_Activity_
According to the pipestat page below, why might someone with Pydantic v1 installed run into `ValidationError` or import errors? Explain in one or two sentences.

Pipeline Status Reporter
pipestat is a Python library that acts as a pipeline results reporter. It provides a flexible way to manage and track the status and outputs of computational pipelines, supporting various backends like YAML files, SQLite databases, and Pephub. The current version is 0.13.1, and it maintains a regular release cadence, with several minor versions and patches released annually.
Common errors
-
pydantic.v1.ValidationError: ...
cause Using an older version of Pydantic (v1.x) while pipestat requires Pydantic v2+.fixUpgrade Pydantic: `pip install --upgrade pydantic` or ensure `pydantic>=2` is installed. -
FileNotFoundError: [Errno 2] No such file or directory: '/path/to/config.yaml'
cause The `config_file` or `schema_path` provided to `PipestatManager` does not point to an existing file.fixVerify that the paths to your `pipestat_config.yaml` and `results_schema.yaml` are correct and accessible by the script. -
sqlalchemy.exc.OperationalError: (sqlite3.OperationalError) no such table: record
cause The SQLite database backend was specified, but the database file either does not exist or has not been properly initialized with the required tables for pipestat.fixEnsure the `db_file` specified in your config is valid. `PipestatManager` should create the necessary tables upon initialization if the schema is provided and the database file is new. If it's an existing file, ensure it's not corrupted or missing tables.
Warnings
- breaking The schema structure for 'samples' results changed in v0.11.0. If your output schema previously defined 'samples' directly, it now needs to be an array type and nested under 'items'.
- gotcha pipestat requires Pydantic v2+. If you have Pydantic v1 installed in your environment, you may encounter `ValidationError` or import errors due to API changes between Pydantic major versions.

_Source material_
{"compound": "GaAl₂As₃ (101̄0) surface", "space_group": "P6₃mc, #186", "system": "3.5 Å thick", "method": "hybrid DFT (HSE06)", "theoretical band gap [eV]": 2.92}
{"compound": "Fe₃Al₂Si₃", "space_group": "P1̄, #2", "system": "point defect Sn_Al (15-fold site), 1 in every 8 substituted", "method": "DFT (r2SCAN)", "remark": "doubtful", "lattice constant a [Å]": 4.588, "lattice constant b [Å]": 6.320, "lattice constant c [Å]": 7.467, "mean distance from the doped site to its 15 nearest neighbours [Å]": 2.836, "change in volume per atom [%]": 2.251}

_Output_
pipestat requires Pydantic v2+, and the API changed between Pydantic major versions, so having v1 in the environment may lead to `ValidationError` or import errors.